■ Problem requirements
Every line of the material below should be copied exactly.

START Supplied data

1.0, 0.3333, 0.1636], ["N", 0.0, 0.5, 0.177], ["N", 0.1667, 0.8333, 0.177], ["N", 0.0, 0.0, 0.177], ["N", 0.1667, 0.3333, 0.177], ["N", 0.3333, 0.6667, 0.177], ["N", 0.3333, 0.1667, 0.177], ["N", 0.5, 0.5, 0.177], ["N", 0.6667, 0.8333, 0.177], ["N", 0.5, 0.0, 0.177], ["N", 0.6667, 0.3333, 0.177], ["N", 0.8333, 0.6667, 0.177], ["N", 0.8333, 0.1667, 0.177], ["Ga", 0.0, 0.5, 0.2181], ["Ga", 0.1667, 0.8333, 0.2181], ["Ga", 0.0, 0.0, 0.2181], ["Ga", 0.1667, 0.3333, 0.2181], ["Ga", 0.3333, 0.6667, 0.2181], ["Ga", 0.3333, 0.1667, 0.2181], ["Ga", 0.5, 0.5, 0.2181], ["Ga", 0.6667, 0.8333, 0.2181], ["Ga", 0.5, 0.0, 0.2181], ["Ga", 0.6667, 0.3333, 0.2181], ["Ga", 0.8333, 0.6667, 0.2181], ["Ga", 0.8333, 0.1667, 0.2181], ["N", 0.1667, 0.6667, 0.2315], ["N", 0.3333, 1.0, 0.2315], ["N", 0.1667, 0.1667, 0.2315], ["N", 0.3333, 0.5, 0.2315], ["N", 0.5, 0.8333, 0.2315], ["N", 0.5, 0.3333, 0.2315], ["N", 0.6667, 0.6667, 0.2315], ["N", 0.8333, 1.0, 0.2315], ["N", 0.6667, 0.1667, 0.2315], ["N", 0.8333, 0.5, 0.2315], ["N", 0.0, 0.8333, 0.2315], ["N", 1.0, 0.3333, 0.2315], ["H", 0.3333, 1.0, 0.2529], ["H", 0.1667, 0.1667, 0.2529], ["H", 0.3333, 0.5, 0.2529], ["H", 0.5, 0.8333, 0.2529], ["H", 0.6667, 0.6667, 0.2529], ["H", 0.6667, 0.1667, 0.2529], ["H", 0.8333, 0.5, 0.2529], ["H", 0.0, 0.8333, 0.2529], ["H", 1.0, 0.3333, 0.2529], ["N", 0.3541, 0.1271, 0.8392], ["O", 0.0274, 0.1664, 0.7367], ["O", 0.6572, 0.9427, 0.8132], ["N", 0.6365, 0.576, 0.6829], ["O", 0.2888, 0.2341, 0.7277], ["N", 0.4671, 0.9808, 0.6266], ["Si", 0.1688, 0.6308, 0.7474], ["B", 0.449, 0.1134, 0.7016], ["Si", 0.05, 0.9336, 0.7948], ["O", 0.6069, 0.3551, 0.8504], ["O", 0.2487, 0.557, 0.7255], ["O", 0.9507, 0.8063, 0.7731], ["N", 0.9672, 0.8664, 0.6711], ["Si", 0.6347, 0.6572, 0.8138], ["N", 0.9224, 0.4021, 0.8674], ["Si", 0.0624, 0.8177, 0.9504], ["O", 0.283, 0.6232, 0.6238], ["Si", 0.7947, 0.542, 0.9411], ["O", 0.4831, 0.9695, 0.9638], ["B", 0.6648, 0.6849, 0.91], ["O", 0.5978, 0.1687, 0.8173], ["N", 0.7497, 0.784, 0.8889], ["B", 0.4354, 0.3083, 0.7244], 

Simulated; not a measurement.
{"formula": "CaPd4Al8", "space_group": "I4/mmm", "property": "electric field gradients and quadrupole couplings", "method": {"name": "r²SCAN", "program": "our DFT code", "known_error": "In our tests on 74 crystals, 83 quadrupole couplings of various elements lay typically 10% from the measured ones, and within 25% four times in five, though small ones can be far off."}, "notes": ["The gradients are for atoms at rest. Vzz is the tensor's principal value of largest size. A coupling is the size of eQVzz/h, for the isotope's tabulated quadrupole moment Q (Stone, IAEA, INDC(NDS)-0833, 2021). A site's number counts its element's sites in the structure's order.", "The gradient at Pd is what is left of large parts that cancel. In our repeats of gradients over 0.3 × 10²¹ V/m² that passed our other checks, our DFT code's and VASP's sizes differed by over a quarter at 3 of 36 sites of Pd and 12 of 55 of Pt."], "caution": "Some of these results are doubtful; see the notes after them.", "values": {"sites": {"Ca": {"Vzz_1e21_V_per_m2": 0.86, "asymmetry": 0.0, "isotope": "43Ca", "quadrupole_coupling_size_MHz": 0.845, "highest_NQR_line_MHz": 0.181}, "Pd": {"Vzz_1e21_V_per_m2": -5.39, "asymmetry": 0.21, "isotope": "105Pd", "quadrupole_coupling_size_MHz": 86.1, "highest_NQR_line_MHz": 25.6}, "Al1": {"Vzz_1e21_V_per_m2": 2.48, "asymmetry": 0.26, "Vzz_axis": "along c", "isotope": "27Al", "quadrupole_coupling_size_MHz": 8.8, "highest_NQR_line_MHz": 2.6}, "Al2": {"Vzz_1e21_V_per_m2": -1.85, "asymmetry": 0.93, "Vzz_axis": "at right angles to c", "isotope": "27Al", "quadrupole_coupling_size_MHz": 6.55, "highest_NQR_line_MHz": 1.75}}}, "structure": {"cell": {"a": 8.811, "c": 5.407}, "sites": [["Ca", "2a", 0, 0, 0], ["Pd", "8f", 0.25, 0.25, 0.25], ["Al", "8i", 0.3485, 0, 0], ["Al", "8j", 0.2762, 0.5, 0]], "relaxed_in": "r²SCAN", "starting_structure": "a calculated one from the Alexandria database"}, "ground_state": {"method": "r²SCAN", "program": "our DFT code", "energy_above_hull_meV_per_atom": 33, "magnetic_order": "none"}, "notes_on_the_results": {"notes": ["By Löwdin's projections, Al1's p orbital along the axis of Vzz holds 0.63 electrons, and the two across it 0.80 each on average; Al2's p orbital along the axis of Vzz holds 0.82 electrons, and the two across it 0.74 each on average. These counts move charge from anions to cations, so they compare only between sites with like neighbours, and to about 0.03 electron. In our tests an imbalance of under 0.2 electron followed the gradient poorly.", "At Ca and Pd, a coarser mesh of k-points may change the gradient by up to a quarter, or by 0.04 × 10²¹ V/m² where it is small.", "Where the asymmetry is near 1, Vzz's sign and axis say little."]}, "run_times": {"this_property": ["Our DFT code, r²SCAN single point with electric field gradients (13 atoms, 864 k-points): 8 s on 16 vCPUs (AMD EPYC).", "Our DFT code, r²SCAN single point with electric field gradients (13 atoms, 500 k-points): 15 s on 4 vCPUs (AMD EPYC).", "Our DFT code, r²SCAN single point (13 atoms, 500 k-points): 23 s on 4 vCPUs (AMD EPYC).", "Together these used 4.7 vCPU-minutes."]}}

END Supplied data

■ Output below
1.0, 0.3333, 0.1636], ["N", 0.0, 0.5, 0.177], ["N", 0.1667, 0.8333, 0.177], ["N", 0.0, 0.0, 0.177], ["N", 0.1667, 0.3333, 0.177], ["N", 0.3333, 0.6667, 0.177], ["N", 0.3333, 0.1667, 0.177], ["N", 0.5, 0.5, 0.177], ["N", 0.6667, 0.8333, 0.177], ["N", 0.5, 0.0, 0.177], ["N", 0.6667, 0.3333, 0.177], ["N", 0.8333, 0.6667, 0.177], ["N", 0.8333, 0.1667, 0.177], ["Ga", 0.0, 0.5, 0.2181], ["Ga", 0.1667, 0.8333, 0.2181], ["Ga", 0.0, 0.0, 0.2181], ["Ga", 0.1667, 0.3333, 0.2181], ["Ga", 0.3333, 0.6667, 0.2181], ["Ga", 0.3333, 0.1667, 0.2181], ["Ga", 0.5, 0.5, 0.2181], ["Ga", 0.6667, 0.8333, 0.2181], ["Ga", 0.5, 0.0, 0.2181], ["Ga", 0.6667, 0.3333, 0.2181], ["Ga", 0.8333, 0.6667, 0.2181], ["Ga", 0.8333, 0.1667, 0.2181], ["N", 0.1667, 0.6667, 0.2315], ["N", 0.3333, 1.0, 0.2315], ["N", 0.1667, 0.1667, 0.2315], ["N", 0.3333, 0.5, 0.2315], ["N", 0.5, 0.8333, 0.2315], ["N", 0.5, 0.3333, 0.2315], ["N", 0.6667, 0.6667, 0.2315], ["N", 0.8333, 1.0, 0.2315], ["N", 0.6667, 0.1667, 0.2315], ["N", 0.8333, 0.5, 0.2315], ["N", 0.0, 0.8333, 0.2315], ["N", 1.0, 0.3333, 0.2315], ["H", 0.3333, 1.0, 0.2529], ["H", 0.1667, 0.1667, 0.2529], ["H", 0.3333, 0.5, 0.2529], ["H", 0.5, 0.8333, 0.2529], ["H", 0.6667, 0.6667, 0.2529], ["H", 0.6667, 0.1667, 0.2529], ["H", 0.8333, 0.5, 0.2529], ["H", 0.0, 0.8333, 0.2529], ["H", 1.0, 0.3333, 0.2529], ["N", 0.3541, 0.1271, 0.8392], ["O", 0.0274, 0.1664, 0.7367], ["O", 0.6572, 0.9427, 0.8132], ["N", 0.6365, 0.576, 0.6829], ["O", 0.2888, 0.2341, 0.7277], ["N", 0.4671, 0.9808, 0.6266], ["Si", 0.1688, 0.6308, 0.7474], ["B", 0.449, 0.1134, 0.7016], ["Si", 0.05, 0.9336, 0.7948], ["O", 0.6069, 0.3551, 0.8504], ["O", 0.2487, 0.557, 0.7255], ["O", 0.9507, 0.8063, 0.7731], ["N", 0.9672, 0.8664, 0.6711], ["Si", 0.6347, 0.6572, 0.8138], ["N", 0.9224, 0.4021, 0.8674], ["Si", 0.0624, 0.8177, 0.9504], ["O", 0.283, 0.6232, 0.6238], ["Si", 0.7947, 0.542, 0.9411], ["O", 0.4831, 0.9695, 0.9638], ["B", 0.6648, 0.6849, 0.91], ["O", 0.5978, 0.1687, 0.8173], ["N", 0.7497, 0.784, 0.8889], ["B", 0.4354, 0.3083, 0.7244], 

Simulated; not a measurement.
{"formula": "CaPd4Al8", "space_group": "I4/mmm", "property": "electric field gradients and quadrupole couplings", "method": {"name": "r²SCAN", "program": "our DFT code", "known_error": "In our tests on 74 crystals, 83 quadrupole couplings of various elements lay typically 10% from the measured ones, and within 25% four times in five, though small ones can be far off."}, "notes": ["The gradients are for atoms at rest. Vzz is the tensor's principal value of largest size. A coupling is the size of eQVzz/h, for the isotope's tabulated quadrupole moment Q (Stone, IAEA, INDC(NDS)-0833, 2021). A site's number counts its element's sites in the structure's order.", "The gradient at Pd is what is left of large parts that cancel. In our repeats of gradients over 0.3 × 10²¹ V/m² that passed our other checks, our DFT code's and VASP's sizes differed by over a quarter at 3 of 36 sites of Pd and 12 of 55 of Pt."], "caution": "Some of these results are doubtful; see the notes after them.", "values": {"sites": {"Ca": {"Vzz_1e21_V_per_m2": 0.86, "asymmetry": 0.0, "isotope": "43Ca", "quadrupole_coupling_size_MHz": 0.845, "highest_NQR_line_MHz": 0.181}, "Pd": {"Vzz_1e21_V_per_m2": -5.39, "asymmetry": 0.21, "isotope": "105Pd", "quadrupole_coupling_size_MHz": 86.1, "highest_NQR_line_MHz": 25.6}, "Al1": {"Vzz_1e21_V_per_m2": 2.48, "asymmetry": 0.26, "Vzz_axis": "along c", "isotope": "27Al", "quadrupole_coupling_size_MHz": 8.8, "highest_NQR_line_MHz": 2.6}, "Al2": {"Vzz_1e21_V_per_m2": -1.85, "asymmetry": 0.93, "Vzz_axis": "at right angles to c", "isotope": "27Al", "quadrupole_coupling_size_MHz": 6.55, "highest_NQR_line_MHz": 1.75}}}, "structure": {"cell": {"a": 8.811, "c": 5.407}, "sites": [["Ca", "2a", 0, 0, 0], ["Pd", "8f", 0.25, 0.25, 0.25], ["Al", "8i", 0.3485, 0, 0], ["Al", "8j", 0.2762, 0.5, 0]], "relaxed_in": "r²SCAN", "starting_structure": "a calculated one from the Alexandria database"}, "ground_state": {"method": "r²SCAN", "program": "our DFT code", "energy_above_hull_meV_per_atom": 33, "magnetic_order": "none"}, "notes_on_the_results": {"notes": ["By Löwdin's projections, Al1's p orbital along the axis of Vzz holds 0.63 electrons, and the two across it 0.80 each on average; Al2's p orbital along the axis of Vzz holds 0.82 electrons, and the two across it 0.74 each on average. These counts move charge from anions to cations, so they compare only between sites with like neighbours, and to about 0.03 electron. In our tests an imbalance of under 0.2 electron followed the gradient poorly.", "At Ca and Pd, a coarser mesh of k-points may change the gradient by up to a quarter, or by 0.04 × 10²¹ V/m² where it is small.", "Where the asymmetry is near 1, Vzz's sign and axis say little."]}, "run_times": {"this_property": ["Our DFT code, r²SCAN single point with electric field gradients (13 atoms, 864 k-points): 8 s on 16 vCPUs (AMD EPYC).", "Our DFT code, r²SCAN single point with electric field gradients (13 atoms, 500 k-points): 15 s on 4 vCPUs (AMD EPYC).", "Our DFT code, r²SCAN single point (13 atoms, 500 k-points): 23 s on 4 vCPUs (AMD EPYC).", "Together these used 4.7 vCPU-minutes."]}}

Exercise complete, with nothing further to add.